A Universe From Nothing

by Lawrence M. Krauss and Richard Dawkins

Why is there matter in the universe rather than emptiness? That's the question theoretical physicist Lawrence Krauss tackles in A Universe From Nothing, a book that surveys the discoveries that have led to scientists' current understanding of the universe and explores what the future of the universe may be. Krauss tells Talk of the Nation Science Friday host Ira Flatow, "What the book's about is the revolutionary developments in both cosmology and particle physics over the past 30 or 40 years that have not only changed completely the way we think about the universe, but made it clear that there's a plausible case for understanding precisely how a universe full of stuff — like the universe we live in — could result literally from nothing by natural processes."

Religion For Atheists

by Alain de Botton

In Religion for Atheists, writer Alain de Botton argues that everyone can benefit from the wisdom and power of religion, regardless of beliefs.

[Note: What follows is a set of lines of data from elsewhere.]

DFT results

formula	system	functional	remark	change in adsorption energy from the clean surface (positive if weaker) [eV]
O* on Mo(110) with 2.9 pre-adsorbed (CH₃)₃CN* per nm²	surface cell area 1.75 nm²	optB88-vdW//rev-vdW-DF2	the same calculation in rev-vdW-DF2 missed its lab check on clean surfaces; the clean surface's cell may differ in width	-0.11
Rh(CH3NC(CH3)NCH2)(CO)2 adsorbed on Rh(111) precovered with 23.5 B per nm²	1.57 nm² cell	rev-vdW-DF2	this method missed its lab check on clean surfaces; the surface itself rearranges; the layer rearranges into a lower form than its reference; an adsorbed state may be short-lived; a bond is so stretched that an adsorbate may be little more than its pieces; a ligand is bound by another atom than usual; the search may have missed a lower arrangement of the layer; it binds differently on the clean surface	0.00
SiHCl3 adsorbed on Co/Si-terminated CoSi(100) precovered with 7.7 O per nm²	1.17 nm² cell	RPBE//rev-vdW-DF2	the same calculation in rev-vdW-DF2 missed its lab check on clean surfaces; the surface itself rearranges; the layer rearranges into a lower form than its reference; an adsorbed state may be short-lived; it may split as it lands; a pose with a barely broken bond is lower; the layer has a lower arrangement that the search missed; it binds differently on the clean surface	0.14
adsorbed HCOO on a ruthenium (0001) surface already covered with 1.3 ethylbenzene molecules per square nanometer	1.59 nm² cell, PhEt: ethylbenzene	r²SCAN+rVV10//rev-vdW-DF2	the same calculation in rev-vdW-DF2 missed its lab check on clean surfaces; the clean surface's cell may differ in width	-0.08
Al(CH3CH(CH2)CH3)3 adsorbed on Al-terminated θ-CuAl2(001) precovered with 2.7 CH3CH(CH2)CH3 per nm²	1.83 nm² cell	r²SCAN+rVV10//rev-vdW-DF2	the same calculation in rev-vdW-DF2 missed its lab check on clean surfaces; the layer rearranges into a higher form than its reference, and a lower one may exist; it may split as it lands; an adsorbed state may be short-lived; the search may have missed a lower arrangement of the layer	-0.11
HCl on Cl-precovered Ir(111) (7.8 Cl/nm²)	surface cell area 1.03 nm²	optB88-vdW//rev-vdW-DF2	the same calculation in rev-vdW-DF2 missed its lab check on clean surfaces; the search may have missed a lower arrangement of the layer; it binds differently on the clean surface	0.02
NiCp adsorbed on Al/Ni-terminated NiAl(110) precovered with 3.7 I per nm²	surface cell area 1.64 nm²	optB88-vdW//rev-vdW-DF2	the same calculation in rev-vdW-DF2 missed its lab check on clean surfaces; the clean surface's cell may differ in width	-0.16
AlH3(N(CH3)3) adsorbed on Al-terminated RuAl(100) precovered with 16.7 O per nm²	surface cell area 1.07 nm²	r²SCAN+rVV10//rev-vdW-DF2	the same calculation in rev-vdW-DF2 missed its lab check on clean surfaces; the surface itself rearranges; the layer rearranges into a lower form than its reference; an adsorbed state may be short-lived; it may split as it lands; the layer has a lower arrangement that the search missed; it binds differently on the clean surface	1.94
Ni(CH2CHCH2)Cp adsorbed on Ni/Si-terminated NiSi(111) precovered with 13.0 Si per nm²	surface cell area 1.16 nm²	optB88-vdW//rev-vdW-DF2	the same calculation in rev-vdW-DF2 missed its lab check on clean surfaces; it binds differently on the clean surface	1.28
SiH2I2 adsorbed on Si-terminated tetragonal MoSi2(112) precovered with 12.1 O per nm²	1.24 nm² cell	rev-vdW-DF2	this method missed its lab check on clean surfaces; the surface itself rearranges; the layer has a lower arrangement that the search missed; may include a further rebuilding of the surface; it binds differently on the clean surface	-0.09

According to critic Aengus Woods, "The moment feels ripe for de Botton's latest offering ... The public discourse around religion has been given a fresh if polarizing perspective by its tenacious presence in American political life and the apoplectic dispatches of Hitchens, Dawkins and the 'New Atheism.' " And while "[d]e Botton fluently identifies how religion traditionally addressed social needs before offering his own secular proposal for meeting them anew," Woods says, his book is "perhaps just a little too sure that it knows what is best for us."